In April of 2012, the DEA conducted a drug raid in San Diego and arrested 8 people, including Chong – a UC San Diego engineering student who happened to be visiting his friend’s home at the time. After having interrogated Daniel, DEA agents were able to surmise that he had nothing to do with the 18,000 ecstasy pills, marijuana, and magic mushrooms that were recovered during the raid.  They told him that, as it was a misunderstanding and that all he had to do was wait in the holding cell for a short while – a cell that had no windows and was approximately 5 feet by 10 feet in area.  So Chong waited, handcuffed, for them to return – for 4 days.

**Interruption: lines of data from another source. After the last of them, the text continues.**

Simulation summary

| Crystal | Space group | System | Method | Remark | Result | experiment |
|---|---|---|---|---|---|---|
| zinc-blende GaAs | - | interstitial Br (Br_i) diffusion, charge state +1 | r²SCAN | not checked against measurements | activation energy for 3D migration 1.13 eV | - |
| BeGaI3 | Ama2 | - | r2SCAN+rVV10 | - | exfoliation energy (E_exf) 11.1 meV/Å²; E_exf per atom 30 meV per atom; exfoliation energy for a more favorable stacking order 12.8 meV/Å² | - |
| HfSiO4 | I41/amd, no. 141 | nearest-neighbor La_Hf–La_Hf pair | PBE0 | - | pairing energy for La_Hf× + La_Hf• → (La_Hf–La_Hf)• (> 0 is attractive) -0.06 eV; pairing energy for La_Hf× + La_Hf× → (La_Hf–La_Hf)× (> 0 is attractive) -0.03 eV; pairing energy for La_Hf′ + La_Hf× → (La_Hf–La_Hf)′ (> 0 is attractive) 0.00 eV; pairing energy for La_Hf′ + La_Hf′ → (La_Hf–La_Hf)′′ (> 0 is attractive) -0.27 eV | - |
| YbMo2Al4(101) surface | I4/mmm, no. 139 | terminated by 2 Al, with Mo beneath | r²SCAN | - | Yb magnetic moment (topmost sites, within atomic spheres) 0.35 μ_B | - |
| γ-GaSe | - | As_Se center, 3a position with (x, y, z) = (0, 0, 0.48) | r2SCAN+rVV10 with HSE06 band edges | - | trap level E_t − E_v (0/-) 0.06 eV; trap depth E_c − E_t (0/-) 1.78 eV | - |
| SrGd2O4(001) surface | Pnma, no. 62 | O-terminated, with O and Sr beneath, from the bulk band edges | HSE06 | - | E_vac − E_CBM 1.14 eV | - |
| La5Ge2C2(100) surface | Pbam, no. 55 | La-terminated, with La and GeC beneath | r²SCAN | - | mean in-plane tensile surface stress 1.5 N/m | - |
| rhombohedral GaF3(10-14) surface | - | F-terminated, with GaF beneath | r²SCAN | - | change in distance of the outermost F atoms from the slab midplane on relaxation 0.45 Å | - |
| 2H-WSe2 | - | nearest-neighbor H_i–Cl_Se pair | r²SCAN | - | trap level E_t − E_v (2+/+) 0.40 eV; trap level E_t − E_v (+/0) 0.46 eV; trap level E_t − E_v (0/-) 1.05 eV | - |
| α-quartz SiO2 | - | interstitial Au (Au_i) diffusion, charge state +1 | r²SCAN | - | ΔE_m ([0 0 1] direction) 0.33 eV; upper bound on the 3D migration barrier 1.09 eV | - |
| 4H-SiC | - | nearest-neighbor V_Si–V_C pair | HSE06 | - | trap level E_t − E_v (2-/3-) 3.06 eV; trap depth E_c − E_t (2-/3-) 0.08 eV | - |
| wurtzite BP | P63mc, no. 186 | Si_B center | r2SCAN with HSE06 band edges | - | trap level E_t − E_v (+/0) 1.65 eV; trap depth E_c − E_t (+/0) 0.06 eV | - |
| Ag2GeO3(010) surface | P212121, no. 19 | O-terminated, with O and AgGe beneath | r²SCAN | - | mean in-plane tensile surface stress 0.3 N/m | - |
| CaPd2Si2 | I4/mmm, no. 139 | - | r²SCAN | - | nearest-neighbour Si–Si distance 2.39 Å; minimum palladium–silicon bond distance d_min 2.45 Å; minimum calcium–silicon bond distance d_min 3.19 Å | - |
| alpha-Bi2Mo3O12 | - | O_i center, defect formation energy minimized over growth conditions | r2SCAN with HSE06 band edges | further charges may be stable | defect formation energy at the valence band maximum (q = +2) 0.26 eV; defect formation energy at the valence band maximum (q = +1) 1.30 eV; defect formation energy at the valence band maximum (q = 0) 2.38 eV; defect formation energy at the valence band maximum (q = -1) 4.43 eV; defect formation energy at the valence band maximum (q = -2) 6.18 eV | - |
| Ge3SeS2(10-2) surface | P21/m, no. 11 | Ge-terminated, with GeS beneath, from the bulk band edges | r2SCAN+rVV10 | - | ionization energy 4.54 eV | - |
| Mg3ZnO4 | P-43m | interstitial H | DD-RSH-CAM | - | trap level E_t − E_v (+/-) 5.42 eV; trap depth E_c − E_t (+/-) 1.07 eV | - |
| zinc-blende GaSb | - | interstitial Ti (Ti_i) diffusion, charge state +1, unpaired electrons: 3 | r²SCAN | The search reached its limit of time before it had tried every likely hop, so a lower path is likelier than usual | migration barrier for 3D diffusion 1.33 eV | - |
| Na2Mn3Cl8(11-23) surface | R-3m, no. 166 | terminated by 0.5 Cl (out of 2 Cl), with a half-occupied layer of Mn, 1.5 Cl (out of 2 Cl) and Cl beneath, from the bulk band edges | r2SCAN+U | - | E_vac − E_CBM 2.90 eV | - |
| TbAl3Cl12(10-12) surface | P3112, no. 151 | Cl-terminated, with 2 Cl beneath, from the bulk band edges | r2SCAN+rVV10 | 4f levels left out | ionization energy 8.41 eV | - |
| Rb2YScTe4 | P2/m, no. 10 | V_Te center, lattice site 2n, (x, y, z) = (0.28, 0.5, 0.31), synthesis conditions where the defect forms most readily | r2SCAN+rVV10 with HSE06 band edges | further charges may be stable | defect formation energy at the valence band maximum (q = +2) -1.07 eV; defect formation energy at the valence band maximum (q = +1) -0.08 eV | - |
| Rb3BAs2 | C2/c, no. 15 | V_Rb× center, Wyckoff position 4e at (0, 0.15, 0.25), Rb-rich limit | r2SCAN+rVV10 | - | formation energy 2.20 eV | - |
| SnS2(0001) surface | P63/mmc, no. 194 | S-terminated, with Sn beneath, from the bulk band edges | HSE06 | - | E_vac − E_CBM 5.11 eV | SnS2 (P-3m1): electron affinity = 4.16 eV (single crystal, 300 K, slight surface contamination, possible band bending, XPS and IPES) |
| ordered Mg0.5Cd0.5Te0.5Se0.5(11-20) surface | R3m, no. 160 | MgCdTeSe-terminated, with MgCdTeSe beneath | r2SCAN+rVV10 | - | surface energy 0.42 J m⁻² | - |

It seems that they’d forgotten about Chong completely.  He had to survive by drinking his own urine, collecting it on a metal bench that seems to have been the only furniture in the room.  After beginning to hallucinate, attempting to reach the sprinkler in the ceiling, and crying out repeatedly for assistance, Chong decided to accept what he believed to be the inevitable – death.  He broke his eyeglasses with his teeth and began to carve a message to his mother on his arm: “Sorry, Mom.” By the time the DEA remembered him, he’d lost 15 pounds and was covered in his own filth.  Chong also suffered renal failure, a perforated esophagus, and severe dehydration.

Although the Justice Department has issued a formal and public apology, Chong’s story should serve as a wake-up call for the citizens of this nation, especially considering that there have been no disciplinary charges levied as of yet.  If the DEA has this level and amount of power, then where does this leave the average person who happens to be at the wrong place at the wrong time?

Violation of Fourth Amendment Rights in Los Angeles County

The Fourth Amendment to the United States Constitution is one that many people are familiar with – it is the portion of what is known as the “Bill of Rights” that prohibits searches and seizures that are not reasonable.  It also requires probable cause for the issuance of warrants.  Part of the Fourth Amendment (the portion on unreasonable seizures) includes arrests.  An individual cannot, for example, be placed in custody in the back of a law enforcement vehicle for minor violations or infractions.

Yet, this is exactly the type of thing that has become routine in some desert cities on the outskirts of Los Angeles County due to the racial profiling practices of the police in the Mojave Desert, specifically in Palmdale and Lancaster.  These traditionally primarily white areas of the state have experienced an influx of Latino and African American residents over the past few years has evidently caused racial tensions to mount, including a higher rate of racial profiling by agents of the law and of hate crimes.  Members of the community who have relocated to the area began to notice that they were being treated differently by police officers – some of whom have gone so far as to harass and intimidate members of ethnicities other than white.  For example, African Americans have unfairly been placed in the back of patrol cars unnecessarily and both blacks and Latinos are much more likely to be stopped and cited for very minor offenses.

Although LA County officials have made great strides in attempting to revamp and reform the entire system, specifically in places like Antelope Valley, citizens still express concern over the continuing reluctance of local law enforcement officials to admit to any wrongdoing in these stations.